Hello friends! Welcome to “Gilman Girl,” my new and improved internet crib here on Hopkins Interactive. I’m back in Balti for Round 2 of college-ing, and with my superior sophomore status comes a whole new space on which to tell you about it. For those of you who are intrigued by the name of my blog, I’m taking the time today to give you its unabridged origin story, an epic tale that (eventually) makes its way to present times.
Gilman is the big humanities building on campus, a Hopkins cornerstone complete with a bell tower, red brick, and dangerously smooth marble steps leading to its interior. While there’s an official name for the quad it sits on, most students forget that name within several hours of learning it and simply say “the Gilman quad” from then on; if that isn’t baller, I don’t know what is.
My first official encounter with Gilman happened during my Admitted Students Day tour, in which I slipped up the aforementioned marble steps, interrupting the silent social awkwardness of my tour group by inducing several gasps and one very loud “Are you okay?” from my tour guide. Months later, after many tense and unsuccessful study sessions in Brody Learning Commons, I tried again to make my way into Gilman. I went to the door of the Hutzler Reading Room, pulled a door that was only ever meant to be pushed, made a cracking sound that probably echoed throughout the entire building, and made intense eye contact with the twenty or so people on the other side of the glass before speed walking away in yet another fit of embarrassment.
Still, with a resilience I didn’t know I had, I tried again just a week or so later. I had learned from my mistake, I pushed the door open, found a table to casually snag, and the rest is history. Ya girl was home.
Maybe all of this sounds overhyped; maybe people shouldn’t really care about where they study. For me and for many, however, Gilman is a lot more than just your average work station with outlets and tables. It’s a place where studying, socializing, eating, and the humanities converge in distinct harmony, where homework sessions and homework breaks are both very close at hand. Moments of repose after a long stretch of homeworking in the Hut are only an empanada and a few steps away, thanks to the proximity of Alkimia (Gilman’s café) and the Atrium, a more open and naturally lit expanse in the center of the building.

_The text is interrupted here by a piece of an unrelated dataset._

First-principles data

Calculations on La2NiN2 (I4/mmm) with PBEsol yield a density of states within about 0.2 eV of the Fermi level of 0.265 states/eV per atom, a shear modulus (Hill average) of 56.01 GPa, a Young's modulus (Hill average) of 145.7 GPa, an elastic constant C11 of 203.5 GPa, an elastic constant C12 of 87.55 GPa and an elastic constant C13 of 61.34 GPa. Calculations on α-Si3N4 (P31c) (+4.5% biaxial strain in the (11-20) plane, other dimensions held) with HSE06 yield a theoretical smallest direct gap of 5.724 eV. Experimentally, unstrained Si3N4 (P31c) has an optical gap of 5.6 eV (powder, diffuse reflectance edge). Calculations on hexagonal Al2 Pd1 (P-62m) with optPBE-vdW yield a density of states within about 0.2 eV of the Fermi level of 0.357 states/eV per atom and an energy relative to the Fm-3m structure of 64.38 meV/atom. With r2SCAN, we obtain for cubic Be1 Cu1 P1 (F-43m) (remark: without LO-TO splitting) a highest zone-center phonon of 381 cm-1. With PET-MAD-S 1.6 (machine-learned potential), we obtain for rhombohedral Ag3 Ba1 Si1 (R3m) a volume of 23.9 Å³/atom. Calculations on hexagonal Cu1 Ni2 Ru1 (P-6m2) with r2SCAN yield a formation energy of 0.14 eV/atom. Calculations on Sr2Al2O5 (C2/m) with r2SCAN yield a volume of 12.7 Å³/atom. With LDA, we obtain for PdTeSe (P21/c) (+0.8% uniaxial strain along [010]) a theoretical band gap of 0.00 eV. With PBEsol, we obtain for hexagonal N3 Nb1 V1 Zr1 (P6322) a lowest optical phonon at the zone centre (negative if imaginary) of 138.6 cm⁻¹. With PET-OMat-S (machine-learned potential), we obtain for orthorhombic Co1 Pd1 Ti4 (Cmmm) a shear modulus (Hill average) of 56.43 GPa, a Young's modulus (Hill average) of 148.7 GPa, a Poisson's ratio (Hill average) of 0.318, a longitudinal speed of sound in a polycrystal of 5.711 km/s, a transverse speed of sound in a polycrystal of 2.952 km/s and an elastic Debye temperature of 396.8 K. With HSE06, we obtain for hexagonal Al4 Ca3 Sn2 (P-62m) (remark: doubtful: it includes the strain energy of another functional's geometry) a formation energy of -0.41 eV/atom. With rVV10, we obtain for triclinic As4 O3 S1 (P1) a shear modulus (Hill average) of 11.35 GPa, a Young's modulus (Hill average) of 29.73 GPa, a highest zone-centre vibration of the computed cell of 546.7 cm⁻¹ and a Poisson's ratio (Hill average) of 0.310. Calculations on hexagonal silver trifluoride (P6322) with PBEsol (remark: without LO-TO splitting) yield a highest zone-center phonon of 502 cm-1. With r2SCAN, we obtain for orthorhombic Ca2 Cl5 Rb1 (Immm) (remark: doubtful) a hole mass (harmonic mean over directions) of 2.514 m_e. Calculations on cubic Ag1 Cl6 Cs1 Fr1 Ga1 (F-43m) with PET-MAD-S 1.6 (machine-learned potential) yield a formation energy of -1.64 eV/atom. With r2SCAN+SOC, we obtain for cubic tungsten triselenide (Pm-3m) (+2.4% biaxial strain in (001), no Poisson relaxation) a mean in-plane stress, positive in tension of 4.078 GPa. Calculations on monoclinic O1 S7 Sc4 (Cm) with SevenNet-0 (machine-learned potential) (remark: doubtful: it relaxed to a cell whose proportions differ from the given one's by over 8%) yield a bulk modulus of 71 GPa. With LDA, we obtain for trigonal Pt2 Se4 Te2 Ti1 (P-3m1) (+2% [11-20] uniaxial strain) a theoretical band gap of 0.00 eV. Calculations on hexagonal Cu2 Pt3 Sr1 (P6/mmm) with PBEsol (remark: doubtful) yield a density of states within about 0.2 eV of the Fermi level of 0.560 states/eV per atom. Calculations on 2H-aluminium phosphide with PBEsol yield a lowest optical phonon at the zone centre (negative if imaginary) of 99.04 cm⁻¹, a mean lattice thermal conductivity at 300 K of 75.30 W/(m K), a lattice thermal conductivity across the c axis at 300 K of 75.98 W/(m K), a lattice thermal conductivity along the c axis at 300 K of 73.92 W/(m K) and a mean lattice thermal conductivity at 300 K with a single isotope of each element of 75.30 W/(m K). Measurements on AlP (cubic, F-43m) find a thermal conductivity of 92 W/(m K). Calculations on tetragonal Cu2 Hg1 S4 Sn1 (I-42m) (-2.4% [100] uniaxial strain) with optPBE-vdW yield a lowest optical phonon at the zone centre (negative if imaginary) of 39.63 cm⁻¹. With MACE-MPA-0+D3(BJ) (machine-learned potential), we obtain for monoclinic Ag2 Ba2 Bi2 S5 Se1 (Pm) a formation energy of -0.98 eV/atom. Calculations on Y2Se3 (C2/c) with PBEsol0 yield a theoretical smallest direct gap of 2.861 eV. Calculations on trigonal Cs1 F6 K1 Pb1 (P3m1) (biaxial ε∥ = -1%, (0001) plane) with OFR2 yield a theoretical band gap of 3.66 eV.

Moreover, Gilman was the first place at Hopkins that felt conducive to my interests and natural inclinations as a Writing Seminars major who often felt swallowed up by the “science-y vibes” of campus upon initial impact. Philosophy majors intermingle with Sociology or Anthro homies, Writing Sems majors sit on those big leather couches to do some class readings, and graduate students abound with their quintessential canvas bags full of books to read for their dissertations. I’m giving a oversimplified, cheesy swatch of Gilman’s “local color,” but you get the idea. It’s an interesting — and, for freshman Molly, weirdly inspiring — mixture of Hopkins people.
HOWEVER, don’t get me wrong: plenty of science peeps wander into Gilman as well and feel right at home. Take our very own JHU_Emily, for example, a junior BME who is, I promise, a lot happier to be in Gilman than this picture implies:
Just to clarify, I’m not the Gilman Girl (she’s an urban legend). I’m just a Gilman Girl, one of many (holla at my Gilman ladies, past and present) who made it a second home, who probably spends way too much time there, and who isn’t planning on changing those antics anytime soon. The stained glass windows, the flyer-covered walls, the diverse seating choices — it’s good to be back in my hood.